Iqbal believes in the possibility of the ego’s growth even after death.[18] He quotes the following verse of the Qur’an to substantiate this belief: “What! When dead and turned to dust, shall we rise again? Remote is such a return. Now know We what the earth consumeth of them and with Us is a book in which account is kept.”[19]
The Qur’an has again and again reiterated the message that the end of human life is not death of the physical body. To Iqbal, the above message suggests that the nature of individuality is such that it is maintained even after the disintegration of the body, as we know it. Although we cannot gain any ‘insight’ into the nature of the ‘second creation’ i.e. life after death of the physical body, but the Qur’an clearly teaches that it is the nature of the human individuality to remain distinct and separate. It is due to its individual character that it experiences resurrection and punishment or reward according to what it deserves through its deeds, before death. Iqbal writes:
Philosophically speaking, therefore, we cannot go further than this that in view of the past history of man it is highly improbable that his career should come to an end with the dissolution of his body.[20]
In order to grasp Iqbal’s understanding of the concepts of hell and heaven and the growth of the human individuality after death, the following passage has been quoted from his seminal lecture on ‘The Human Ego- His Freedom and Immortality”. It is important to keep in mind that Iqbal came to these conclusions after an exhausting analysis of the concepts of hell and heaven as are elucidated in the vast realms of Islamic Philosophy, the Qur’an and Sunnah.
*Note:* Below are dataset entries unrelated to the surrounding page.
Formula	Space group	Case	Theory	Remark	Result
NbZn2Ga	P4/mmm, no. 123	Ge_Ga defect, 1 of 8 replaced	r2SCAN	-	N(E) within ~0.4 eV of E_F 0.216 states/eV per atom
Cd3Zn2Se2Te3	R3m	-	r2SCAN	-	m_e* 0.10 m₀
Sc3Zn7Ga2(100) slab	C2/m, no. 12	8.5 Å thick	LDA	-	N(E) within ~0.2 eV of E_F 0.677 states/eV per atom
NiGaSnSiO6	R3, no. 146	-	BLYP	doubtful: it includes the strain energy of another functional's geometry	NiGaSi2O6–NiGaSn2O6 mixing energy (R3 endmembers as reference) 68.02 meV atom⁻¹
La2GaAl2Ge	P-6m2	-	optB88-vdW	-	N(E) within ~0.2 eV of E_F 0.455 states/eV per atom
Co2PtNi3Al6(100) slab	P2/m, no. 10	12.2 Å thick	PBEsol+DMFT	-	maximum long-time d-shell magnetic moment in the paramagnetic phase 0.438 μB; largest instantaneous d-electron local moment 1.447 μB; m*/m_band 1.479
InAl3AsSb3	Amm2, no. 38	neutral As_In defect, 32-atom host supercell	r2SCAN	-	average displacement of first-nearest-neighbor atoms away from the defect site -0.008 Å; maximum atomic displacement in the host lattice 0.059 Å
In2Al2As2PSb	Cm, no. 8	-	r2SCAN	-	calculated bandgap energy 0.59 eV
Rh6CoPt2(100) slab	C2/m, no. 12	5.4 Å thick	r2SCAN	-	average nearest-neighbor distance 2.595 Å; z_max − z_min of the slab's atomic positions 4.559 Å; shortest interatomic distance d_min 2.530 Å
Ag2HgI4(101) slab	I-42m, no. 121	5.7 Å thick	HSE12s	-	VBM depth below vacuum 6.73 eV
Rh3Al4	R-3m, no. 166	-	HSE12+SOC	-	calculated bandgap energy 0.00 eV
Zr2Fe3Ge	P63/mmc, no. 194	Si_Ge defect, 1 of 6 replaced	r2SCAN	-	N(E) within ~0.4 eV of E_F 0.496 states/eV per atom; spin polarization P close to the Fermi level -3.23 %; net μ_spin per cell 27.49 μB; largest on-site spin moment 2.351 μB
NiGa2Al	Cmcm, no. 63	-	PBEsol	-	N(E) within ~0.2 eV of E_F 0.249 states/eV per atom; Hill-averaged shear modulus G_H 47.48 GPa; VRH Young's modulus 125.2 GPa; Poisson's ratio from the Hill-averaged bulk and shear moduli 0.319; longitudinal sound velocity v_l (polycrystalline) 5.232 km s⁻¹; transverse wave speed c_T in a polycrystalline solid 2.699 km s⁻¹
LaCo2Ga5(100) slab	Immm, no. 71	9.9 Å thick	SevenNet-l3i5 (machine-learned potential)	-	γ_surf 1.05 J/m2
La5Ge2Sb	Fmmm, no. 69	neutral Va_Sb defect, 32-atom host supercell	r2SCAN	-	average displacement of first-nearest-neighbor atoms away from the defect site -0.010 Å; maximum atomic displacement in the host lattice 0.821 Å
W2Si3Ge	Amm2	-	optB88-vdW	-	N(E) within ~0.2 eV of E_F 0.120 states/eV per atom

Formula, Symmetry, Functional, Result
rhombohedral BiPSe3, No. 161, r²SCAN, density ρ 5.23 g/cm3; energy above the lowest-energy combination of other phases 100 meV atom⁻¹; cohesive energy E_c 2.83 eV atom⁻¹
Sc2AuZn, P4/mmm, "r2SCAN, from the Fermi surface", mean intraband plasma frequency 3.71 eV
ScMgTiB6, P6/mmm, r²SCAN, "ω_ln 56.3 meV; λ_L (clean limit, r2SCAN) 56 nm; ξ_clean (r²SCAN) 1355 nm; superconducting gap variation over the Fermi surface (r2SCAN) 727 %; λ⟨ω²⟩ (r2SCAN) 1482 meV²"
rhombohedral CuGeAsTe, No. 160, "Ziman's formula (on r2SCAN's electron-phonon coupling, with PBEsol's spin-orbit correction)", "relative increase in electron-phonon resistivity with temperature at room temperature in r²SCAN (spin-orbit correction included, if any) 0.356 % per K"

| compound | space group | method | mean distance from V to its 3 nearest neighbours [Å] | mean distance from Cr to its 3 nearest neighbours [Å] |
|---|---|---|---|---|
| C6Cr3Nb2VW2 | Pm, monoclinic | r2SCAN | 2.058 | 1.972 |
DFT results

Task: estimate the r2SCAN+SOC result for Nb substituting for Ir (site 1 of 2) in TaIr (Pmma) (1 in 12).
Answer: DOS within ~0.4 eV of E_F 0.743 states/eV per atom

Q: What does mBEEF give for the point defect V_Ni^{×} (site 3 of 4) in LaY3Ni8 (#8) (36-atom cell)?
A: The DOS within ~0.4 eV of E_F is 0.641 states/eV per atom.

Task: estimate the r2SCAN+rVV10 result for the point defect Ir_Ni (site 1 of 2) in Ni4ZnO8 (#166) (1 in 8) (remark: not the ground state; doubtful: the cells may differ in a second way, such as a distortion that only some of them made, so their differences needn't come from the stated change).
Answer: DOS within ~0.4 eV of E_F 0.244 states/eV per atom and spin polarisation of the electronic states near the Fermi level 28.36 %

Task: estimate the r2SCAN result for a neutral Y vacancy in Y3AgIn5 (P31m) (27-atom cell).
Answer: DOS within ~0.4 eV of E_F 0.385 states/eV per atom

Task: estimate the HSE06 result for NbFePd14 (P4/mmm).
Answer: DOS within ~0.4 eV of E_F 0.552 states/eV per atom, spin polarisation of the electronic states near the Fermi level -28.34 % and largest on-site spin moment 3.847 μ_B

Task: estimate the r2SCAN result for La2Pd4AuSb3 (C222).
Answer: DOS within ~0.4 eV of E_F 0.416 states/eV per atom

Q: What does mBEEF give for Ta4Al3 (P6/mmm)?
A: The DOS within ~0.4 eV of E_F is 0.740 states/eV per atom.

Task: estimate the LDA result for CaGe3 (#139) (remark: doubtful).
Answer: DOS within ~0.4 eV of E_F 0.414 states/eV per atom

Q: What does PBEsol give for Nb substituting for Al in B2 RuAl (Pm-3m) (1 in 16)?
A: The DOS within ~0.4 eV of E_F is 0.732 states/eV per atom.

Q: What does LDA give for the point defect Se_Pd^{×} (next to 6 Se) in Pd3Se4 (#166) (28-atom cell)?
A: The DOS within ~0.4 eV of E_F is 0.440 states/eV per atom.

Task: estimate the HSE06 result for Cu5Si (P-62m).
Answer: DOS within ~0.4 eV of E_F 0.253 states/eV per atom

Q: What does PBEsol give for V6MoFe (#123)?
A: The DOS within ~0.4 eV of E_F is 1.034 states/eV per atom.

Q: What does HISS give for a neutral V-on-Si antisite (next to 2 Hf, 2 Si and 4 Ti) in HfTi2VSi8 (P1) (36-atom cell)?
A: The DOS within ~0.4 eV of E_F is 0.231 states/eV per atom.

Q: What does r2SCAN+rVV10 give for the point defect Hf_Ta (site 1 of 2) in TiTaC (#160) (1 in 8)?
A: The DOS within ~0.4 eV of E_F is 0.576 states/eV per atom.

Q: What does mBEEF give for the point defect N_i^{×} in AgAl2Te4 (#111) (28-atom cell)?
A: The DOS within ~0.4 eV of E_F is 0.344 states/eV per atom.

Q: What does HISS give for the point defect V_Pd^{×} (site 2 of 3) in La2Pd4Sb3As (#115) (30-atom cell)?
A: The DOS within ~0.4 eV of E_F is 0.302 states/eV per atom.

Iqbal believes that heaven and hell are not some physical locations outside the human ego but are states of the inner human consciousness. “Hell, in the words of the Quran, is ‘God’s kindled fire which mounts over the hearts’ (37:41-49)― the painful realization of one’s failure as a man. Heaven is the joy of triumph over the forces of disintegration.”[21] Iqbal does not conceive of Hell literally as a “pit of everlasting torture,”[22] imposed by a vengeful God. Instead he understands it to be a place where an ego devoid of sensitivity to God’s Grace is kindled into a state from which he/she cannot but help respond to God’s Power and Glory. Heaven, on the other hand is conceived as a state where the ego becomes not a passive but an active participant in the creative process.
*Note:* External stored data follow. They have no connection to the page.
Calculated properties

formula & symmetry & system & functional & remark & result \\
\hline
m-zirconium dioxide & - & Mo_{Zr} defect, 1-in-8 replacement & PBEsol & - & substitution energy 5.72 eV \\
SrAl & R-3m & - & PBEsol & - & DOS within ~0.2 eV of EF 0.638 states/eV per atom; Fermi-surface average of vF 3.206 10⁵ m/s \\
Ba2Mg3Ag & R-3m & neutral V_{Mg} defect, 24 atoms per supercell & r2SCAN & - & average outward breathing displacement of the defect's nearest neighbours 0.175 Å; maximum atomic displacement in the host lattice 0.373 Å \\
Zr4SiC2P & P-6m2 & (11-20) surface, 5.0 Å film & r2SCAN & - & surface energy 2.14 J/m^2 \\
ordered Cd0.8Hg0.2Te & Cm & neutral V_{Te} defect (site 4 of 5), 30 atoms per supercell & r2SCAN & - & average outward breathing displacement of the defect's nearest neighbours -0.237 Å; maximum atomic displacement in the host lattice 2.309 Å \\
TbH2O2Cl & P21/m & (010) facet, film thickness 3.6 Å & PBEsol & not the ground state; doubtful: the cells may differ in a second way, such as a distortion that only some of them made, so their differences needn't come from the stated change & surface energy 0.32 J/m^2 \\
Ni3AuIn2 & P-6m2 & neutral V_{In} defect (9-fold site), 36 atoms per supercell & r2SCAN & - & DOS within ~0.4 eV of EF 0.838 states/eV per atom \\
ZrIrGa5 & P4/mmm & Ge substituting for Ga (12-fold site), 1 in 20 & r2SCAN & - & cell length a 4.230 Å; c-axis length 6.685 Å; mean dopant-site bond length (CN = 12) 2.941 Å; change in cell volume per atom 0.169 % \\
VSn2S4Se2 & C2/m & 2D sheet, 2 layers thick & r2SCAN+D3(BJ) & - & VBM depth below vacuum 6.23 eV \\
CsMgTlCl6 & P312 & (11-20) facet, film thickness 9.9 Å & LDA & - & EA 5.23 eV \\
Ta4VMo & P4/mmm & (110) facet, film thickness 9.0 Å & PET-MAD-S 1.6 (machine-learned potential) & - & surface energy 2.74 J/m^2 \\
Sc2HfIr3 & P4/mmm & - & PET-OMAD-S (machine-learned potential) & without LO-TO splitting & highest optical phonon frequency at Γ 306 cm⁻¹ \\
Mg2Cd3Zn3O8 & Pm & neutral O vacancy (site 2 of 8), 32-atom cell & PBEsol & - & computed width of the largest electronic gap close to EF 0.439 eV; computed HOMO-LUMO gap 0.439 eV \\
LaCoNiGa5 & Imm2 & - & r2SCAN & - & computed electronic band gap 0.00 eV \\
Ca2In8Ga & P4/mmm & neutral In vacancy (site 2 of 3), 33-atom cell, from the pure elements & r2SCAN & - & energy of formation 0.77 eV \\
Sr3Pt4Ge2 & C2/m & Ba_{Sr} defect (12-fold site), 1-in-9 replacement & WC & doubtful: it includes the strain energy of another functional's geometry & substitution energy 0.09 eV \\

And the recipient of Divine illumination is not merely a passive recipient. Every act of a free ego creates a new situation, and thus offers further opportunities of creative unfolding.[23]
The creative unfolding of the human ego through a clear understanding of the doctrine of personal immortality is at the heart of Iqbal’s concept of khudi.


How does Iqbal's conception, outlined above, differ from Ibn Arabi's concept of the Barzakh? 
Iqbal's notion has affinities with Bergson's concept of Time and Creative Evolution. Ibn Arabi on the other hand affirms




“There is no repetition in [God's] self-disclosure” (lâ takrâr fi’l-tajallî) '
By acknowledging the unity of the Real, Tawhid, we recognize that it is one and unique in its every act, which means that each created thing and each moment of each thing is one and unique; nothing can ever be repeated precisely because of each thing's uniqueness and the divine infinity.' (W.Chittick)






In other words, in the same way that 'kshanika vada' (doctrine of momentariness) rescues Buddhism from other than instrumental commitment to karma, Ibn Arabi's system too is rescued from the hilarious image of Iqbal thinking great thoughts while mouldering in his grave.